3 thoughts on “”

  1. PHP will carry a working coder for at least another decade, there’s just so much of it still in use, today. The next “battle” seems to be between Python and Ruby, and I’ve heard some great sermons from Pythonistas! I was hearing a Python coder rave and rave about how much he loved using it, about eight years ago, long before Ruby hit the scene.

    1. There’s plenty of market space around PHP skills. My focus is not so much on marketability at this point but practical tools. I’ve been very much enjoying reading Gabriel Weinberg recently and I’m loving DuckDuckGo, which he has almost single handedly built. As I understand it, he built his first company to a $10m USD exit with zero employees. I’m starting to be inspired by the idea of a zero employee business. That means I gotta code smarter, more elegantly, and more efficiently. Hence, maybe Django is a worthwhile investment, but maybe Yii has a faster learning curve and delivers a similar result. Tough call…
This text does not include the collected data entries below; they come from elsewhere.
First-principles data

When a neutral Ta-on-Hf antisite defect (Ta(Hf)) in a sheet of TaZrHfSe6 (36-atom cell, from the pure elements) is calculated with DFT-LDA, the ΔE_f is 1.7 eV.

We ran MACE-MPA-0 (machine-learned potential) on a neutral vacancy on the Ti sublattice (V(Ti)) (8-fold site) in Rh2MnTi3 [P4/mmm] (24-atom cell, from the pure elements) and found that its ΔE_f is 2.3 eV.

When a neutral Y-on-Ag antisite defect (Y(Ag)) in AgY [Pm-3m] (32-atom cell, Ag-rich) is calculated with PET-MAD-S 1.6 (machine-learned potential), the ΔE_f is 2.6 eV.

We ran DFT (r2SCAN) on a neutral Sb-on-In antisite defect (Sb(In)) (next to 1 As, 2 P and 1 Sb) in In8P6AsSb [Amm2] (32-atom cell, from the pure elements) and found that its ΔE_f is 2.2 eV.

We ran DFT (r2SCAN) on a neutral Te-on-S antisite defect (Te(S)) (site 1 of 2) in a sheet of In4S2Se3Te (20-atom cell, from the pure elements) and found that its ΔE_f is 0.8 eV.

When a neutral vacancy on the Ga sublattice (V(Ga)) (5-fold site) in Ga3AuBa2Ge4 [P-4m2] (30-atom cell, from the pure elements) is calculated with rMS-RPBEl (remark: doubtful: it includes the strain energy of another functional's geometry), the ΔE_f is 1.1 eV.

We ran r2SCAN-L on a neutral vacancy on the Cd sublattice (V(Cd)) (site 3 of 3) in cadmium(II) selenide [R3m] (24-atom cell, Se-rich) (remark: doubtful: it includes the strain energy of another functional's geometry) and found that its ΔE_f is 2.1 eV.

We ran GAM on a neutral vacancy on the In sublattice (V(In)) in In4AuNi [P4/mmm] (24-atom cell, from the pure elements) (remark: doubtful: it includes the strain energy of another functional's geometry) and found that its ΔE_f is 0.5 eV.

When a neutral Mo-on-vanadium antisite defect (Mo(V)) in Mo4VGe3 [C2/c] (32-atom cell, from the pure elements) is calculated with DFT (r2SCAN), the ΔE_f is 0.6 eV.

We ran hybrid DFT (HSE06) on a neutral Fe vacancy (site 3 of 3) in Fe2Ge3 [P-4c2] (40-atom cell, Ge-rich) (remark: doubtful: it includes the strain energy of another functional's geometry) and found that its ΔE_f is 1.7 eV.

When a neutral vacancy on the Sn sublattice (V(Sn)) in SnGe2STe2 [P3m1] (24-atom cell, from the pure elements) is calculated with MACE-MPA-0 (machine-learned potential), the ΔE_f is 0.4 eV.

We ran r2SCAN+SOC on a neutral vacancy on the Y sublattice (V(Y)) (site 1 of 2) in GaY6Te5 [C2/m] (36-atom cell, from the pure elements) (remark: doubtful: it includes the strain energy of another functional's geometry) and found that its ΔE_f is 1.5 eV.

When a neutral Al-on-Cu antisite defect (Al(Cu)) in AlCuTi4 [P4/mmm] (24-atom cell, from the pure elements) is calculated with MACE-MPA-0 (machine-learned potential), the ΔE_f is -0.3 eV.

We ran hybrid DFT (HSE06) on neutral H at an interstitial site (H(i)) in AgRuO3 [Pmmm] (30-atom cell, from the pure elements) (remark: doubtful: it includes the strain energy of another functional's geometry) and found that its ΔE_f is -0.6 eV.

When a neutral V-on-Fe antisite in VFePt2 [P4/mmm] (32-atom cell, from the pure elements) is calculated with SOGGA (remark: doubtful: it includes the strain energy of another functional's geometry), the ΔE_f is -0.4 eV.

We ran hybrid DFT (HSE06) on a neutral Zn-on-Pt antisite in SrMgPt2Zn [I-4m2] (25-atom cell, from the pure elements) (remark: doubtful: it includes the strain energy of another functional's geometry) and found that its ΔE_f is 1.6 eV.

We ran DFT (PBEsol) on a neutral vacancy on the C sublattice (V(C)) in alpha-CTa2 (27-atom cell, Ta-rich) and found that its ΔE_f is 1.2 eV.

When neutral O at an interstitial site (O(i)) in NbZnF6 [P312] (24-atom cell, from the pure elements) is calculated with TM (remark: doubtful: it includes the strain energy of another functional's geometry), the ΔE_f is -4.1 eV.

We ran PET-OMat-S (machine-learned potential) on a neutral W-on-Ge antisite defect (W(Ge)) in RuWGe2 [Fm-3m] (32-atom cell, from the pure elements) and found that its ΔE_f is 0.0 eV.

We ran PET-OMat-S (machine-learned potential) on a neutral vacancy on the Te sublattice (V(Te)) (site 1 of 6) in Mo3WS2Te6 [Cm] (24-atom cell, from the pure elements) (remark: doubtful: it includes the strain energy of another functional's geometry) and found that its ΔE_f is 2.2 eV.

When neutral N at an interstitial site (N(i)) in AgSrSi [I-4m2] (30-atom cell, from the pure elements) is calculated with DFT (r2SCAN), the ΔE_f is -1.1 eV.

When a neutral Se-on-In antisite defect (Se(In)) (site 1 of 3) in a sheet of GaIn7Se8 (32-atom cell, from the pure elements) is calculated with MACE-MPA-0 (machine-learned potential), the ΔE_f is 1.9 eV.

When a neutral Se-on-Te antisite defect (Se(Te)) (site 1 of 2) in MoW2Se2Te4 [P-6m2] (36-atom cell, from the pure elements) is calculated with PET-OMat-S (machine-learned potential) (remark: doubtful: it includes the strain energy of another functional's geometry), the ΔE_f is -0.8 eV.

We ran DFT (r2SCAN) on a neutral Ge-on-Sn antisite defect (Ge(Sn)) in SnGe7 [Imm2] (32-atom cell, Ge-rich) and found that its ΔE_f is 0.2 eV.

When a neutral vacancy on the Pb sublattice (V(Pb)) (site 2 of 3) in Pb3MgSe2Te2 [R3m] (32-atom cell, from the pure elements) is calculated with DFT (PBEsol), the ΔE_f is 1.9 eV.

When a neutral Te-on-Nb antisite defect (Te(Nb)) in NbTe5 [Cmcm] (36-atom cell, Nb-rich) is calculated with rev-vdW-DF2 (remark: doubtful: it includes the strain energy of another functional's geometry), the ΔE_f is 3.1 eV.

When a neutral Ge interstitial in Ca2PdCu4Ge3 [P-4m2] (30-atom cell, from the pure elements) is calculated with hybrid DFT (HSE06) (remark: doubtful: it includes the strain energy of another functional's geometry), the ΔE_f is 1.2 eV.

We ran r2SCAN+rVV10 on a neutral Br vacancy (site 2 of 3) in Li2TlMnBr6 [P-1] (30-atom cell, from the pure elements) and found that its ΔE_f is 1.1 eV.

When a neutral vacancy on the O sublattice (V(O)) (site 1 of 2) in WPO4F [C2/c] (28-atom cell, from the pure elements) is calculated with hybrid DFT (HSE06) (remark: doubtful: it includes the strain energy of another functional's geometry), the ΔE_f is 3.0 eV.

When a neutral H vacancy in Rb2ZnAsH [P21/m] (30-atom cell, from the pure elements) is calculated with DFT (PBEsol), the ΔE_f is 1.0 eV.

When a neutral Cu-on-Mg antisite defect (Cu(Mg)) (13-fold site) in CuIrMg4 [P4/mmm] (24-atom cell, from the pure elements) is calculated with AM05 (remark: doubtful: it includes the strain energy of another functional's geometry), the ΔE_f is 0.8 eV.

We ran MACE-MPA-0 (machine-learned potential) on a neutral H interstitial in Y6As5Bi [C2/m] (36-atom cell, from the pure elements) and found that its ΔE_f is 0.7 eV.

  2. Python makes programming fun again 🙂 It’s amazing how powerful and useful 15 lines of script can be! Hell, yesterday’s exercise for me was banging out a quick TCP port interceptor and logger in order to see raw traffic between server components. 30 minutes of good work 🙂

    The fact that’s it’s the basis of enterprise scripting languages such as Jython and offers OOTB scripting capabilities on enterprise platforms like HP/UX, Solaris, AIX, etc. means you have a compelling job market that most PHPers aren’t even aware exists. That doesn’t mean you have to work in the enterprise, but it means at least it’s an option.